Problem in 2 code

amiref · July 31, 2010, 11:47pm

Hi
I dont understand results of these 2 code ?
please explain me what do every code do ?

1 -
x = “This is a test”.match( /(\w+)(\w+)/ )
puts x[0]
puts x[1]
puts x[2]

2 -
x = “This is a test”.match( /(\w+) (\w+)/ )
puts x[0]
puts x[1]
puts x[2]

amiref · August 1, 2010, 6:14am

Amir E. wrote:

Hi
I dont understand results of these 2 code ?
please explain me what do every code do ?

1 -
x = “This is a test”.match( /(\w+)(\w+)/ )
puts x[0]
puts x[1]
puts x[2]

2 -
x = “This is a test”.match( /(\w+) (\w+)/ )
puts x[0]
puts x[1]
puts x[2]

/(\w+)(\w+)/ is a Regexp. If you want to know about it, you should
probably look it up to help remove the confusion. \w+ means one or more
word characters, so /(\w+)(\w+)/ means 2 word characters or more. Based
on the string, the match method returns the first instance that matches
it, which is “This”. As to what the x[1] and x[2] put to the screen, I
could be totally wrong about it but I’m guessing they might be the parts
that match the parts of the Regexp given. However, it’d probably be best
to ask someone else about that.

In the second code, it’s the same thing except there’s a space between
the two \w+. This means at least one word character followed by a space
followed by at least one word character. That is why it returns the
match “This is” instead of just “This”.

I hope this was helpful.

amiref · August 1, 2010, 9:19am

Thanks for answer , but yet I have a problem :
what does first code do?
why when I write “puts x[0]” ruby returns “This” and for “puts x[1]”
returns “Thi” and for “puts x[2]” returns “s” ?

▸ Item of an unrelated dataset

Computed values

When ordered Zr₀.₂₅Ti₀.₇₅O₂ in P2/m, No. 10 is calculated with DFT-LDA, the ΔH_f is -3.51 eV/atom. When TiAl in P4/nmm (+1% uniaxial strain along [110]) is calculated with DFT (PBE), the density of states within about 0.2 eV of the Fermi energy is 0.925 states/eV per atom. When Al4 Co1 Ni1 Ru2 in R-3m, No. 166 (ε_[0001] = +3.6%, uniaxial) is calculated with MS2, the density of states within about 0.2 eV of the Fermi energy is 0.202 states/eV per atom. When Ag3 Ga3 Ta1 Y1 in P-4m2, No. 115 (biaxially strained by +1% in the (110) plane) is calculated with r2SCAN meta-GGA, the cell parameter a is 4.340 Å, the lattice constant c is 7.899 Å, the ρ_calc is 8.959 g/cm3, the average nearest-neighbor distance is 2.850 Å, the shortest Y–neighbor distance in the first coordination shell is 3.015 Å and the maximum first-shell bond length around yttrium is 3.116 Å. We ran HSEsol on Pb3WS6 in Fm-3m (on the lattice of Ba3WS6) and found that its calculated bandgap energy is 0.26 eV. When ZrNb3C4 in R-3m is calculated with DFT (PBE), the density of states within about 0.2 eV of the Fermi energy is 0.326 states/eV per atom. We ran TPSS on As1 Nb4 P5 Ta2 in Cm, No. 8 and found that its calculated bandgap energy is 0.00 eV. We ran PET-OMat-S (machine-learned potential) on Hf1 O4 V1 in Pc, No. 7 (biaxially strained by -1% in the (001) plane) and found that its energy relative to the unstrained structure is 2.403 meV atom⁻¹ and its mean biaxial stress (tension positive) is -3.537 GPa. When Au1 Br2 Cl1 Cs1 in Cm, No. 8 (at 1.5 GPa) is calculated with DFT (PBEsol), the maximum first-shell bond length around chlorine is 2.367 Å and the volume change is -6.691 %. We ran rev-vdW-DF2 on Ga2 Ge1 Te4 in R-3m, No. 166 and found that its cell parameter a is 4.094 Å, its lattice constant c is 39.12 Å, its ρ_calc is 6.339 g/cm3, its average nearest-neighbor distance is 2.815 Å, its shortest Ga–neighbor distance in the first coordination shell is 2.743 Å and its maximum first-shell bond length around gallium is 3.064 Å. When Cu3 Ga1 In2 Se6 in P-4m2, No. 115 (biaxially strained by +0.5% in the (001) plane) is calculated with SevenNet-0 (machine-learned potential), the average volume per atom is 24.5 Å3/atom. We ran DFT-LDA on Ba2 Mo1 O6 Zr1 in Fm-3m, No. 225 (ε_[111] = -1.2%, uniaxial) and found that its average volume per atom is 13.4 Å3/atom.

amiref · August 1, 2010, 10:14am

Hello Amir,

On 01.08.2010 09:19, Amir E. wrote:

why when I write “puts x[0]” ruby returns “This” and for “puts x[1]”
returns “Thi” and for “puts x[2]” returns “s” ?

The first (x[0]) is always the complete match the whole regular
expression did match. The rest are the individual sub matches, if there
are any.

One also has to know that, by default, in most implementation any
regular expression is “greedy”, which means it tries to match as much
characters as possible.

So, given your first example:

“This is a test”.match( /(\w+)(\w+)/ )

\w - match a a single “word” character

\w+ - match at least one or more “word” characters

Now since by default everything is greedy, the first \w+ tries to match
as much as possible. Since the second \w+ wants to fulfill it task too,
the first \w+ eats up already everything until the last character and
leaves that for the second \w+ .

There’s a special character ? which can be used to tell a regex to be
non-greedy, try this example:

“This is a test”.match( /(\w+?)(\w+)/ )

irb(main):006:0> “1234”.match(/(\d+?)(\d+)/)
=> #<MatchData “1234” 1:“1” 2:“234”>

The \w+? means “match as few as possible” and thus it only matches the
first “1” and leaves all the rest to the second \w+ .

In your case it’s debatable whether this regex really makes sense
though; at a first glance it doesn’t look like a generally useful case
and really looks very specific.

HTH